_WHAT YOU ARE ASKED TO DO_
According to the excerpt about speeding up a game, which screen in Democracy 4 was said in an online comment to be horribly slow for a particular player?
[[ EXCERPTED PASSAGE, beginning ]]
Anyway, we need better documentation of what functions actually do, what their side effects are, what CPU time they use up, and when and how to use them. An API spec that just lists variable types and a single line of description is just not good enough. I got tripped up by code I wrote myself. Imagine how much of the API calls we make are doing horrendously inefficient redundant work that we just don’t know about. We really need to get better at this stuff.

Footnote: Amusingly, this change got me to 50 FPS. It really bugged me that it was still not 60 FPS> Hilariously I realised that just plugging my laptop in to a mains charger bumped it to 60. Damn intel and their stealth GPU-speed-throttling when on battery power. At least tell me when you do that!

Speeding up my game from 59fps to 228 fps.

I recently saw a comment online that the ‘polls’ screen in Democracy 4 was horribly slow for a particular player. This worried me, because I pride myself in writing fast code, and optimizing to a low min spec. The last thing I want to hear is that my game seems to be performing badly for someone. I thus went to work on improving it. This involved about 15 mins looking at the code, about an hour musing, while trying to sleep, and about 20 mins coding the next day, plus an hour or more of testing, and profiling. Here is what I did, and how I did it.

The game in question is the latest in my series of political strategy games: Democracy 4. its a turn-based 2D icon-heavy game that often looks a lot like a super-interactive infographic. Here is the screen in question, which shows the history of the opinion polling for all of the different voter groups:

There is actually quite a lot of stuff being drawn on that screen, so I’ll explain what is going on, in ‘painters algorithm‘ terms.
[[ EXCERPTED PASSAGE, end ]]
[[ INFORMATION, beginning ]]
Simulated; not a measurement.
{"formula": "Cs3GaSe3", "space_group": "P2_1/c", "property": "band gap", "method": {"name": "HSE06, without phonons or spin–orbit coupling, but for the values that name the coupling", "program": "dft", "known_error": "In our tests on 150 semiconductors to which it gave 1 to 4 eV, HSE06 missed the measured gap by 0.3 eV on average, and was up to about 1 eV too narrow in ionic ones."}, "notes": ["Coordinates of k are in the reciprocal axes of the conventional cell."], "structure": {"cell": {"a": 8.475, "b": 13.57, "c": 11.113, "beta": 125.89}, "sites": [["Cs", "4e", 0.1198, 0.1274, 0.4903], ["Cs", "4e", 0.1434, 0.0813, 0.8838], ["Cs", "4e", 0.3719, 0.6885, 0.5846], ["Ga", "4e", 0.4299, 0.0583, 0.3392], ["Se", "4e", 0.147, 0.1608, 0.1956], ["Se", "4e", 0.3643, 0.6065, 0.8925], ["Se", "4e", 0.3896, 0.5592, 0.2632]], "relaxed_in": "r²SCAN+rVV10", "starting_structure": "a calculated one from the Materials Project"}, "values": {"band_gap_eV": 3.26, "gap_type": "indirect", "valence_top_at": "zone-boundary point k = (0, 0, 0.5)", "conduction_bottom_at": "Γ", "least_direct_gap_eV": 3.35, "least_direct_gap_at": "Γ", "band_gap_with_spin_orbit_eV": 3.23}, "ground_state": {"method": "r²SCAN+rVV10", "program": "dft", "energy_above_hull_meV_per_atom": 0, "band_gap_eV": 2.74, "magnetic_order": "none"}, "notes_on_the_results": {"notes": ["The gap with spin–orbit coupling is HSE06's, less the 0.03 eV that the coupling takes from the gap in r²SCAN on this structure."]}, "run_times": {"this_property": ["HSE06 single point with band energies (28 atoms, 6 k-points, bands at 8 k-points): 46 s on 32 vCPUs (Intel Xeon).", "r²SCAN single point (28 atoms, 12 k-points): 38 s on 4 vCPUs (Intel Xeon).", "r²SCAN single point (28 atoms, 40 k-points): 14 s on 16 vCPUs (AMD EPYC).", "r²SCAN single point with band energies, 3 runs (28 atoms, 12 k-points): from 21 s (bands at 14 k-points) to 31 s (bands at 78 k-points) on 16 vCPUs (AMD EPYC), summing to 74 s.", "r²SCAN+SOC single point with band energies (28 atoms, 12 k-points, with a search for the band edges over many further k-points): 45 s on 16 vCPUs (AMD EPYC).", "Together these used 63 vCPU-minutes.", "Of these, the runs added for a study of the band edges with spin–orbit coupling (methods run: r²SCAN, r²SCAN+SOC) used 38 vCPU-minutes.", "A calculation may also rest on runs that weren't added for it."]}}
[[ INFORMATION, end ]]
[[ INFORMATION, beginning ]]
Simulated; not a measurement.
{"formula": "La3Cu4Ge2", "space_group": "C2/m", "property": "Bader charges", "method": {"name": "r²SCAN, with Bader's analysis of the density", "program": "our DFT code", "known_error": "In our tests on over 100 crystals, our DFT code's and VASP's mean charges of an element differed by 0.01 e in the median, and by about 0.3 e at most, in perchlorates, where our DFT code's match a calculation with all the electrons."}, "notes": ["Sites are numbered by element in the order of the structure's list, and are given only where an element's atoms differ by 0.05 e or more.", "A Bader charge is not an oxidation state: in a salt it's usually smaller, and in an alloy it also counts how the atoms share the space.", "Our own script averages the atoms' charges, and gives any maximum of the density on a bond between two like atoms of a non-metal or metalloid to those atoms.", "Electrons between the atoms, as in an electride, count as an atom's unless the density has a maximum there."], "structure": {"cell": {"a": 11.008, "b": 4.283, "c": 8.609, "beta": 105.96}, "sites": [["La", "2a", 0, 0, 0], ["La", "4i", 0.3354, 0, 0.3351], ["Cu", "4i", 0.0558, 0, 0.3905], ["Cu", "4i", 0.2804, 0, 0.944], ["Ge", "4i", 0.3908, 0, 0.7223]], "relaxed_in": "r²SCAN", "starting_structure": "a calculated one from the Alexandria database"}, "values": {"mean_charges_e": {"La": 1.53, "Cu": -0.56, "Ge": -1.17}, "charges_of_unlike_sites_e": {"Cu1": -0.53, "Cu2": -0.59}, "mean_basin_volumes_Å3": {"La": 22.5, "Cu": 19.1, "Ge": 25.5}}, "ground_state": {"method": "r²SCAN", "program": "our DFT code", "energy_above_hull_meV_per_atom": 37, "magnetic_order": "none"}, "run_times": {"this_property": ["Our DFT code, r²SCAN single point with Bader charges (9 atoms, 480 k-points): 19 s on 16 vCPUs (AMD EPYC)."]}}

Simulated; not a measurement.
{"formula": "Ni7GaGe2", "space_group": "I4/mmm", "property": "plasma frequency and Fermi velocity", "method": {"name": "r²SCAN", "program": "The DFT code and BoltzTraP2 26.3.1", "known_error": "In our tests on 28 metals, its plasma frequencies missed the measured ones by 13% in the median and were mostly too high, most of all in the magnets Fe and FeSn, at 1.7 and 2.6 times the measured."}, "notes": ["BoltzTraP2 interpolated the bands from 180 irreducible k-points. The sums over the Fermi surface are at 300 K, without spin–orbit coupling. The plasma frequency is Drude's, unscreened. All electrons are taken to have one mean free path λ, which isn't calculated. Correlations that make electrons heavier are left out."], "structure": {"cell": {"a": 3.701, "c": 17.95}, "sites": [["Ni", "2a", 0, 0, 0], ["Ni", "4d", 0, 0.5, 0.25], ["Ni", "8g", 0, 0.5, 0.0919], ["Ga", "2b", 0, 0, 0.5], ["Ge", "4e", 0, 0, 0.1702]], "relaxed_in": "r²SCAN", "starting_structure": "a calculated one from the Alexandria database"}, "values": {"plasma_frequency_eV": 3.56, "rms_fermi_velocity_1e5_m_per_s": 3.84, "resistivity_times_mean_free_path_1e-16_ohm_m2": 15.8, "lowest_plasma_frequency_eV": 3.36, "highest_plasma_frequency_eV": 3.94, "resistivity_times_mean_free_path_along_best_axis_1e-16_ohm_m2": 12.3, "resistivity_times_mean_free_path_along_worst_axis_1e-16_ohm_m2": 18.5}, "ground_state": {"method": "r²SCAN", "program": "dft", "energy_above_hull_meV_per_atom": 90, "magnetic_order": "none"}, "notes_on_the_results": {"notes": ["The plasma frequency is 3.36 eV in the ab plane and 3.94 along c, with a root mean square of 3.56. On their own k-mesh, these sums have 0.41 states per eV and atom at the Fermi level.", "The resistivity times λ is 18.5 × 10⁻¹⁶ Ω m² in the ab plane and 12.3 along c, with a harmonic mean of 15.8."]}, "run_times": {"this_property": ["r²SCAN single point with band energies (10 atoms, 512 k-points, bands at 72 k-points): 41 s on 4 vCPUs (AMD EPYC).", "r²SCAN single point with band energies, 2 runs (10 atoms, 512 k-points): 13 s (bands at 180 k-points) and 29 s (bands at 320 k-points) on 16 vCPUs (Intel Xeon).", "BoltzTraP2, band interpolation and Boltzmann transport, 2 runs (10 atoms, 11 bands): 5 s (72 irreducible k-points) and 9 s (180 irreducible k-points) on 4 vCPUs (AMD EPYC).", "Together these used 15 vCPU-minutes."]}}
[[ INFORMATION, end ]]
_EXERCISE ANSWER_
The "polls" screen.